I can't believe it's been a week since the world changed forever and my mother quietly finished her long uphill journey. Many people have expressed their love and care to our family, and we have been carried by that love. But of course we are bereft, and I find my thoughts churning like waves after a storm along the Jersey Shore that my mom loved so much. I might try to write more about those thoughts another time. But for now, I will reprint here, with a few changes, the informal obituary I prepared for my mother's memorial service last Wednesday. Who was Evelyn Mellinger Eby?
Evelyn Mellinger Eby was a daughter, a sister, a wife, a friend, a neighbor, a mother, and a grandma. Just three months ago, she became a great grandma, a fact that she gladly, proudly told everyone who came through her door in Oregon North at Landis Homes. Meeting Connor was a highlight of her final weeks. >>> |
Mom loved plants and flowers and marveled at the Creator's work wherever she saw it. She (and Dad) tucked annuals everywhere around their house with the blue shutters on Main Street. | Mom's favorite family vacation spot was Ocean City, New Jersey, where she never tired of simply watching the waves roll in. Most desired Boardwalk stops were Mack and Manco's Pizza (which she always called Peesa) and Kohr's frozen custard. She liked morning surrey rides but wanted to be sure to steer clear of Fenwick's. When she and Dad traveled to far flung corners with their Circle gang, she reveled in the natural beauty of tropical blossoms, islands, volcanoes, and glaciers. Bald eagle watching topped almost every other activity. |
But that wasn't the only place Mom stashed money, for she had a giving heart. She and Dad helped purchase college textbooks and plane tickets to South Africa. Young people undertaking short term missions were likely to find themselves holding an envelope containing an encouraging note and some cash or a check tucked in to be used for the upcoming adventure. For decades, letters arrived from Christian Children's Fund expressing appreciation for monthly support. Quiz teams expenses were underwritten, missionaries opened envelopes with unexpected gifts.

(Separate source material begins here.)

A fitted model's guesses for real and hypothetical materials (not first-principles results):

ML-r2SCAN+rVV10 shifted to the HSE06 gap run on tetragonal ZnBe2Te3 (space group I-4m2, no. 119) finished: optical absorption edge at 10 μm⁻¹ (direct transitions only) = 3.99 eV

Mom's life was framed by giving. And it wasn't just money. It was applesauce. Or plants from the flowerbeds. Or canned fruit. And even more often, her time.

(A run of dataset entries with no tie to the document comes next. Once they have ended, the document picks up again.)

Predictions of a model fitted to DFT (not first-principles results):

According to ML-HSE06 on a learned potential's paths, Te migration by the vacancy mechanism in In2Te3 [R-3m] (charge: -2, path: the easiest) has a migration barrier of 0.83 eV.

At the ML-HSE06 with spin–orbit coupling level, the InxGa1−xSb (x = 0.1875)/In0.8125Al0.0625Ga0.125As heterojunction on InAs(001) (remark: this method failed a lab check) shows an electron barrier from the first layer into the second of -0.74 eV.

According to ML-r²SCAN+rVV10, amorphous germanium-selenium (57 at.% Ge and 43 at.% Se) (remark: a learned potential made the glass) has a density of 4.85 g/cm³.

According to ML-r2SCAN, Cs12SrI14 [R-3] has a shear modulus of 4.52 GPa.

According to ML-r2SCAN, the (110) surface of FePtBe2 [P4/mmm] has a surface energy of 2.21 J/m2.

According to ML-r²SCAN+rVV10, amorphous Pt47Ti22Ba21La10 oxide (remark: a learned potential made the glass) has a formation energy of -2.42 eV/atom.

According to ML-r²SCAN with HSE06 band edges, the interface between Sc5Sn3 and c-BN(001) (remark: this method failed a lab check) has an electron barrier of 3.10 eV.

At the ML-HSEsol level, MgAs2TiTe4 [C2/c] (remark: without LO-TO splitting) shows a top optical phonon of 270 cm-1.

For my mom always seemed to have time.
Mom never had any interest at all in any professional sports team, including the Phillies, to the annual dismay of Dad. But if a grandson (or in earlier years…much earlier... a daughter) was involved in a sporting event (or any event for that matter) it changed everything. If our tiny town gave a prize for the grandparents who had traveled the most miles to support the team, my parents would have been the winners for over a dozen years now, from the days Oldest first played soccer, then basketball, right up through Youngest Mystery's debut in t-ball...soccer... baseball. It wasn't the event, it was the person. Home school programs, graduations, Suzuki concerts, Christmas programs; Grandma was proudly present. (Grandpa too.) Grandsons enjoyed their individual time at Grandma and Grandpa's house each summer, and Grandma made time for playing games, reading stacks of books and stopping at Freeze and Frizz; she planned special outings like trips to Lake Tobias and the Philadelphia Zoo.
Even as sickness took its toll on her body, and she spent hours in bed every day with her feet happily protruding from her red blanket as she desired, Mom continued to be an attentive, caring listener. Wherever she lived, first in a personal care apartment, and for her last six months in her one small room in health care, she connected with her nurses and caregivers. An overheard conversation one day during a blood sugar check began with Mom's quiet voice saying, "Now tell me about your boys." Mom cared deeply and she showed it by listening.
Just a few weeks ago, when Max was reading scripture to her, he selected a rather obscure verse from his upcoming sermon, "Because of the Lord’s great love we are not consumed, for his compassions never fail. They are new every morning; great is your faithfulness." (Lamentations 3:22,23) When he asked her if she knew where it was found, she smiled and replied, "Somewhere in Lamentations." She knew and loved her Bible, and it was her heart's desire to live a life faithful to the truth, to be a tree planted with roots deep in living water.
To her last days, my mom modeled what she had absorbed from the Word, not perfectly but faithfully. She was like a tree planted by streams of water and her life yielded the fruit of faithfulness and generosity. If we desire to finish our lives with faithfulness and gentle joy as she did, we would do well to follow her lifelong example, meditating on and delighting in God's word, for therein will we find the relationship that is source and resource for a generous, compassionate life.